Build it and they will come

So far, so ambitious, although there is only so much a 140-person firm can do. But at a time when larger firms are cutting staff to maintain or boost profits, the move away from the traditional partnership model has freed Knights up to take on more capacity in preparation for the uptick in work.

“We’ve taken on 10 lawyers in the past two weeks, which has created some nice extra capacity,” says Beech. “We’ve sought to get the capacity first, then we’ll get the work in – we’re now in a position where we can afford to do that. Firms are often under pressure to utilise as they go, but we’ve got plenty of utilisation.”

That may seem like an odd business decision, especially as there is no guarantee that corporates or other law firms, which have a vast regional market to choose from, would want to punt work Knights’ way.

But Caan has big plans for his move into legal services and, given that one of the firms he is talking to at the moment has just one partner, he believes there is scope to leverage off one portfolio firm to benefit another, whether that be through wholesale consolidation or piecemeal sharing of systems.

Ambitious minds

“There’s no question that the concept of identifying firms that have the same ambitions of scale, size and capital value is something we’re committed to,” he says. “But we’re aware that in law firms, culture plays an important role. Only where we feel there’s the ability to do a real merger would we consider that.”
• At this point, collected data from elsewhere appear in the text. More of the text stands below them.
HSE06+D3 predicts that orthorhombic InS in Pnnm (species: S) has an energy to release solid elemental sulfur of 1.32 eV per S atom and a first-step mass loss due to S release of 21.8 %.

DFT results

crystal; space group; case; method; remark; result; measured
HfSe6TiZr; -; nanosheet, ε_biax = +0.75% in plane; RPBE; -; ionization potential 5.38 eV; -
cubic LiPd2Sn; Fm-3m; -; r2SCAN+rVV10; -; volume 15.4 Å³ per atom; volume 15.36 Å³/atom (diffraction)
orthorhombic AsGa5P4; Imm2; -; GFN1-xTB (tight binding); -; lowest optical phonon at the zone centre (negative if imaginary) 63.69 cm⁻¹; -
cubic FeNbSb; F-43m; -; PBEsol+U; without LO-TO splitting; top optical phonon 266 cm⁻¹; -
monoclinic C2GeSi3; Cm; -; r2SCAN; -; density of states within about 0.4 eV of the Fermi level 0.117 states/eV per atom; -
AlAs2I2Nb; -; nanosheet; r2SCAN; doubtful; ionization potential 5.96 eV; -
PtCoPd6; R-3m; -; PBEsol; -; "density of states within about 0.2 eV of the Fermi level 1.387 states/eV per atom; spin polarisation near the Fermi level -29.63 %; largest spin moment on one atom 2.187 μB"; -
bcc Fe; Im-3m; +2% biaxial (001) strain at constant perpendicular cell length; EAM (force field); -; "energy relative to the unstrained cell 11.16 meV/atom; mean in-plane stress, positive in tension 7.370 GPa"; -
HfSe2; I-42d; -; PBE; -; "elastic constant C33 17.90 GPa; elastic constant C44 6.19 GPa; Poisson's ratio (Hill average) 0.193; longitudinal speed of sound in a polycrystal 1.651 km/s; transverse speed of sound in a polycrystal 1.019 km/s; elastic Debye temperature 101.7 K"; -
Ta2NbAsO10; Pm; -; r2SCAN; -; energy of formation -2.45 eV per atom; -
trigonal C2GePb3; P3m1; -; PBEsol; -; volume 22.4 Å³ per atom; -
orthorhombic In3Na3P2; Pmmm; at the lattice parameters of Na3Li3P2; PBEsol; -; density of states within about 0.2 eV of the Fermi level 0.461 states/eV per atom; -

According to r2SCAN, Zn at the (11-24)[1-100] symmetric tilt grain boundary in hcp Ru (substituting for Ru 1.2 Å from the boundary plane, one solute atom per 0.65 nm²) (remark: this method missed its lab check) has an E_seg vs. substitutional solute in bulk Ru (E_seg < 0: segregation favored) of -0.53 eV.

With HSE06 on r²SCAN geometries, we obtain for a Ga atom (bonded to 5 O; 3.08 Å from the defect) at an O vacancy holding one H (charge -1; as H on metal; the missing O was bonded to 2 In and 1 Zn; nearest metals In at 1.4 Å, In at 2.4 Å, Zn at 2.6 Å, Ga at 3.1 Å and In at 3.7 Å) in low-density a-InGaZnO4 (ρ = 4.75 g/cm³) (remark: such values missed their lab check; a learned potential made the glass; metals trap two of the electrons, and in HSE06 such forms are almost never as stable as charge +1) a C_Q(⁷¹Ga) of -17.7 MHz.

Simulation summary

Q: What does r2SCAN+rVV10 give for Co₆AlP₄ in P6̄m2, no. 187?
A: The formation enthalpy is -0.5 eV per atom.

Task: estimate the DFT (PBEsol) result for antiperovskite Sr3PbO in Pm-3m (+1% biaxial strain in the (110) plane).
Answer: elastic strain energy 1.714 meV/atom and average in-plane normal stress (+ tensile, − compressive) 1.031 GPa

Task: estimate the r2SCAN meta-GGA result for GaFe₃ in Immm, no. 71 ([010] axis strained by +2%, remaining dimensions unchanged).
Answer: electronic density of states near the Fermi level (within about 0.2 eV) 0.487 states/eV per atom, mean Fermi velocity ⟨v_F⟩ 4.680 10⁵ m/s, spin polarisation near the Fermi level -35.58 %, highest spin moment of any atom 2.751 μ_B, elastic strain energy 4.532 meV/atom and uniaxial tensile stress (negative in compression) 5.725 GPa
Measurements on unstrained GaFe3 (Fm-3m) find an ordered moment of 1.5 μB (for Fe, 298 K, site A).

Task: estimate the r2SCAN meta-GGA result for Ca₃Al₃Si₂TaO₁₄ in P321, no. 150 (remark: doubtful).
Answer: electron effective mass 2.23 m_e

Q: What does PET-OMat-S (machine-learned potential) give for rock salt GaTe in Fm3̄m, no. 225?
A: The average volume per atom is 26 A^3/atom.
In experiments on GaTe (C2/m), the volume is 29.94 Å³/atom (diffraction).

Task: estimate the DFT-LDA result for Y2AsN in P4/mmm (at 2.5 GPa).
Answer: average volume per atom 18 A^3/atom

Task: estimate the r2SCAN-L result for BaSrF2 in R-3m (+3% biaxial strain in the (0001) plane).
Answer: average volume per atom 29 A^3/atom

Q: What does r2SCAN meta-GGA give for CoRhSrP₂ in I4̄m2, no. 119?
A: The volumetric mass density is 5.934 g/cm³, the average nearest-neighbor distance is 2.467 Å, the unit-cell edge length a is 3.815 Å, the c-axis lattice parameter is 11.97 Å and the mean Sr-site bond distance (CN = 16) is 3.381 Å.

For Beech, it makes sense to use an investment in one portfolio firm to benefit others.

“We’ll be open to all opportunities,” says Caan. “We’ve got a strong back office as it is and we’ll strengthen that with IT investment. There’s no reason why we couldn’t be using that back office to supply other law firms, whether they’re integrated with our people or not.”

Now all Caan has to do is build his law firm portfolio and watch the empire grow, but that could be the hard bit.

Recognising the differences between investing in a conventional private company and a partnership, Caan acknowledges that the pool of firms he can pick from is limited.

“It comes down to ambition, drive, retention, market share and capital value,” he states. “If a firm doesn’t have those attributes, it doesn’t work. There’s no point trying to make it work because you’d be trying to force a square peg into a round hole.”

For now, that is.

“Financial services was turned on its head when it was deregulated by Margaret Thatcher’s government,” says Caan. “If you look at the commercial scale and size of that industry pre- and post-Thatcher, it’s 10 times bigger today.

“Change takes a long time to implement and you need a change of mindset. Eighty per cent of the market may wait to see what happens, and that’s okay because you never have a tsunami of change. Change takes time and the tsunami comes at the end, but change is coming – the Government has let the genie out of the bottle.”